3. Based on current findings, a benefit reduction of 30% in relation to the relevant basic rate pursuant to § 31a(1) first sentence SGB II in case of a breach of an obligation pursuant to § 31(1) SGB II is not in itself objectionable under constitutional law.
§ 31a(1) second and third sentence SGB II is, based on current findings, unconstitutional to the extent that benefit reductions exceed 30% following a recipient’s repeated breach, and any further consecutive breach, of obligations to cooperate within the previous year. In this respect, the provision is declared incompatible with the Basic Law.
4. § 31a(1) first, second and third sentence SGB II is unconstitutional and incompatible with the Basic Law to the extent that it requires a mandatory reduction in the basic rate following a breach of obligations, even in cases of extreme hardship, and to the extent that “unemployment benefits II” must be completely suspended even in such cases.
5. § 31b(1) third sentence SGB II is unconstitutional and incompatible with the Basic Law to the extent that it sets out a rigid duration of three months for all benefit reductions under review here.
II.
1. § 31a(1) first, second and third sentence and § 31b SGB II continue to apply in cases governed by § 31(1) SGB II subject to the restrictions set out in the operative part of the judgment.
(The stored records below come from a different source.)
DFT results

According to rev-vdW-DF2, solid Ir(C5H7O3)3 (C5H7O3 has SMILES COC(=O)C=C(C)[O-]) (molecular crystal, space group P-1, Z = 2 in the primitive cell, hypothetical structure based on the Al analogue) has a mean Ir-O bond length of 2.025 angstrom, a min. intermol. O-H dist. of 2.33 angstrom, a shortest intermolecular d(H···H) of 2.05 angstrom and a min. intermol. C-H dist. of 2.84 angstrom.
At the transition-state theory on optB88-vdW//r2SCAN+rVV10 level, the reaction [C6H17N2Si]* + Hf(OtBu)4 → OtBu* + [C6H17N2Si]Hf(OtBu)3* (Hf(OtBu)4 = tetrakis(tert-butoxo)hafnium) at a full inhibitor layer of bis(dimethylamino)dimethylsilane (bound by SiMe2(NMe2)2 → SiC6H17N2* + ½ H2; 1.9 per nm²), less one molecule per cell, on bare Ru(0001) (1.57 nm² cell, gas at 10 Pa) (remark: not checked against measurements; from a constrained structure, not a true saddle; with estimated vibrations) shows a log k (base 10, k in s⁻¹) for the surface reaction from the adsorbed state at 250 °C of -17.8.
At the HSE06 level, interstitial H in amorphous In-Ga-Zn-O with an In:Ga:Zn atomic ratio of 4:1:1 (mean value over samples) (remark: a learned potential made the glass; not checked against measurements; the RPA puts such levels lower in energy) shows an E_CBM − ε(+1/-1) for the lowest-energy site at each q (hydride only at q = -1) of -1.10 eV.
At the r2SCAN+rVV10 on rescaled PBEsol geometries level, the step along [001] on the (110) surface of NiAl (Pm-3m) (unreconstructed, one layer high, from the vicinal (320) surface with terraces 10.1 Å wide, lowest-energy edge termination in PBEsol at midway chemical potentials, whose least coordinated atom is Al with 8 neighbours, with 0.5 more Al atoms per period than the crystal and its terraces would have) (remark: this method missed its lab check) shows a step-edge formation energy per repeat (Δμ at the centre of the window between the elemental limits) of 301 meV, a step energy per unit length at chemical potentials midway between the pure-element limits of 105.4 meV/Å, an E_step per period (Ni-rich, μ_Ni = μ of pure Ni) of 646 meV and an E_step per period (Al-rich, μ_Al = μ of pure Al) of -43 meV.
According to HSE06, a Ge atom (bonded to 4 Ge at 2.46 to 2.50 Å; 1.8 Å into the Ge from the interface) in a stack of Al2O3/Ge(001) interface (remark: one small model of the interface) has a net charge on Ge from ground-state IAO population analysis of -0.10 e.
At the r2SCAN+rVV10 level, a free-standing (010) film of 8 cation layers cut from polar orthorhombic (Pca21) ZrO2 (polar axis c, with 2 H2O taken up on each face per 27 Å² cell) (remark: this method missed its lab check) shows a surface energy σ (mean of both faces, relative to the crystal and free H2O at 0 K) of -0.12 J/m2 and a total-energy change on adsorption per H2O added to the pristine slab (negative if stabilizing) of -1.856 eV.
According to HSE06 (relaxed in HSE06), two H sitting in one O vacancy of amorphous In-Ga-Zn oxide having In:Ga:Zn = 4:2:3 (remark: a learned potential made the glass; not checked against measurements; the RPA puts such levels lower in energy) has a site-to-site standard deviation of the +2/0 thermodynamic transition level of 0.17 eV and a site-to-site variation (standard deviation) of the +2/0 level, after any energetically favourable hop at each charge of 0.24 eV.
According to PBE0-D3(BJ)//ωB97X-D3(BJ), gaseous ReS (name: rhenium monosulfide) (remark: not checked against measurements; includes a large, rough spin-orbit shift; a ground state's spin is unsure) has an EA_vert of 1.90 eV and an adiabatic electron affinity of 1.90 eV.
At the PBEsol (partly with r2SCAN force constants) + T-matrix and Boltzmann transport level, Fe at an interstitial site in AlAs (aluminum arsenide) (neutral defect with 2 unpaired electrons, concentration 1 × 10²⁰ cm⁻³, T = 300 K, RTA) (remark: the same calculation in r2SCAN missed its lab check; leaves out scattering by the defect's spin or reorientation) shows a 50% accumulation frequency of the lattice thermal conductivity of 1.6 THz and a phonon mean free path at 50% cumulative thermal conductivity of 310 nm.
At the vdW-DF2 level, SiH4/c-TaN(100), clean surface, distorted (coverage 0.65 per nm², reacted: split into SiH2 (on N and Ta) and 2 × H (on Ta), 2 Si-H bonds opened) (remark: the same calculation in r2SCAN+rVV10 missed its lab check; the clean slab has a lower form in this method; the thin slab distorts; the surface is metastable, as it has a lower form; other products may be lower) shows an adsorption energy of the reacted state relative to the gas-phase molecule (negative if exothermic) of -0.81 eV.
At the r2SCAN+rVV10 level, a surface F atom (bonded to 2 Al; 0.2 Å above the adsorbate-free surface's top heavy atom) beside reacted BCl3 (split into BCl2 (on O) and Cl (on Al)) on amorphous Al2O3 with 7.2 F per nm² (coverage 0.90 per nm²) (remark: one small patch, and a learned potential made the glass; the surface is metastable, as it has a lower form; other products may be lower) shows a smallest bond length d(F–Al) of 1.81 angstrom and a longest F–Al bond length of 1.90 angstrom.
At the HSE06 level, Na on the In site in bixbyite indium(III) oxide (Ia-3) (ground-state configuration in each charge state) (remark: its two charges lie on unlike sites or axes; not checked against measurements) shows a (0/2−) thermodynamic transition level above the valence band edge of 1.53 eV, a pressure derivative of the (0/-2) level position above the valence-band maximum of 10 meV/GPa and a pressure coefficient of the depth of the (0/-2) charge transition level below the conduction band edge of 27 meV/GPa.
According to DD-PBE0 on HSE06 geometries, Ga on Si's site next to a vacancy of Si in diamond cubic Si (Fd-3m) (charge 0, spin 1/2, about Cs symmetry, nucleus: Si with 4 Si at 2.35 to 2.36 Å, 3.83 Å from the atom with the most spin, mean of 2 alike) (remark: the isotropic part lacks core polarization) has a ²⁹Si isotropic hf coupling (A_xx + A_yy + A_zz)/3 of -25.3 MHz and a ²⁹Si anisotropic hyperfine parameter b (with A∥ = a + 2b) of -4.65 MHz.
At the harmonic transition-state theory on r2SCAN+rVV10//rev-vdW-DF2 level, the reaction AlH3(N(CH3)3)* → AlH3* + N(CH3)3* on Al-terminated RuAl(100) (remark: the same calculation in rev-vdW-DF2 missed its lab check on barriers) shows a lg(k_fwd/s⁻¹) at 200 °C of 5.4, a lg(k_fwd/s⁻¹) at 300 °C of 6.9, a lg(k_fwd/s⁻¹) at 400 °C of 7.9, a log10 of the reverse rate constant in s⁻¹ at 300 °C, per site at unit coverages of 7.7 and a base-10 logarithm of the reactive sticking coefficient at 300 °C of 0.0.
According to B2GP-PLYP-D3(BJ)//ωB97X-D3(BJ), gas-phase MoF5⁺ production via e⁻ + MoF5(OH) → MoF5⁺ + OH + 2e⁻ (remark: not checked against measurements) has a minimum energy thermochemically required for the reaction at 0 K of 12.91 eV.
According to r2SCAN, an O atom (bonded to 3 In and 1 Zn; 3.09 Å from the defect) at an O vacancy holding one H (charge +1; as H on metal; the missing O was bonded to 3 In and 1 Zn; nearest metals Zn at 2.0 Å, In at 2.2 Å, In at 2.2 Å, In at 2.7 Å and Zn at 3.3 Å) in non-crystalline In-Zn oxide of metal composition In:Zn = 1:1 (remark: such values missed their lab check; a learned potential made the glass) has a ¹⁷O quadrupole coupling C_Q (eQV_zz/h) of 3.57 MHz and a quadrupole asymmetry parameter η of 0.63.
According to HISS, a C dangling bond (backed by three Si) near the interface of SiO2 on the polar faces of 4H-SiC (0.8 Å into the 4H-SiC from interface 2, the C face, (000-1), of 4H-SiC against SiO2, total charge +1, reaction: among the atoms of C-H + H in a bond of the channel, a step that breaks C-H and Si-H and forms C-H and C-Si) (remark: one path at one site in one model; the reactants have a lower arrangement; the same calculation in HSE06 missed its lab check) has an energy of the initial state relative to the neutral dangling bond alone, H2 in the gas and a hole at the valence edge of 4H-SiC of -1.97 eV.
At the r2SCAN+rVV10 level, the removal of one surface atom as SiCl(g) on slab of Si0.5Ge0.5(100)-(2×1) with each dimer atom's dangling bond saturated by one Cl and a further 0.8 O atoms adsorbed per nm² (surface unit cell of 1.23 nm²) (remark: not checked against measurements; a rebuilt layer, which a real surface needn't reach; an upper bound; one random arrangement of the alloy) shows an energy of removal at the most favourable site found, using surface ligands where any are needed of 5.63 eV.
At the scalar-relativistic Hartree-Fock level, a single gas-phase pair of neutral Ne and Os atoms (zero of energy at infinitely separated atoms, lowest electronic state obtained) (remark: not checked against measurements; lacks spin-orbit coupling, which matters here) shows an interaction energy at a separation of 0.9 Å of 130.9 eV, an interaction energy at a separation of 1 Å of 84.42 eV, an interaction energy at a separation of 1.1 Å of 54.54 eV, an interaction energy at a separation of 1.2 Å of 35.43 eV, an interaction energy at a separation of 1.3 Å of 23.35 eV and an interaction energy at a separation of 1.4 Å of 15.84 eV.
According to rev-vdW-DF2//r2SCAN+rVV10, the reaction Ru(EtCp)2 → C14H17Ru* + H* (by C-H scission; Ru(EtCp)2 = bis(ethylcyclopentadienyl)ruthenium) at a full inhibitor layer of (dimethylamino)trimethylsilane (bound by SiMe3(NMe2) → SiC5H14N* + ½ H2; 2.0 per nm²), less one molecule per cell, on bare Co(0001) (1.47 nm² cell) (remark: not checked against measurements) has a reaction energy from the separated reactants to the adsorbed products of -0.98 eV.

The transitional framework for § 31b(1) third sentence SGB II follows the arrangement set out in § 31a(1) sixth sentence SGB II.
2. Art. 1(1) in conjunction with Art. 20(1) GG does not impose an obligation on the legislature to retroactively establish benefits without any reductions pursuant to § 31a SGB II.
a) Administrative acts that have become final remain subject to § 40(3) SGB II, a special arrangement deviating from the general provision of § 44(1) first sentence of the Tenth Book of the Code of Social Law (SGB X).
b) Decisions regarding benefit reductions pursuant to § 31a(1) first sentence SGB II that have not become final but were determined before the pronouncement of the judgment remain effective.
c) Decisions regarding benefit reductions pursuant to § 31a(1) second and third sentence SGB II that were not final at the time of the pronouncement of the judgment must be annulled to the extent that reductions exceed 30% of the relevant basic rate.
3. Furthermore, the unconstitutionality of the provisions, in the context of decisions on costs in proceedings brought by benefit recipients, must be adequately taken into account in their favour, where the statutory provisions allow for it (cf. BVerfGE 125, 175 <259>; 132, 134 <178 and 179 para. 111 et seq .>).
III.
The legislature must enact new provisions setting out whether and how breaches of obligations pursuant to § 31(1) SGB II are to be sanctioned. It is within its discretion to decide whether it wants to continue to provide for benefit reductions to enforce cooperation obligations and to differentiate the amounts of such reductions.
E.
As regards its outcome, the decision is unanimous.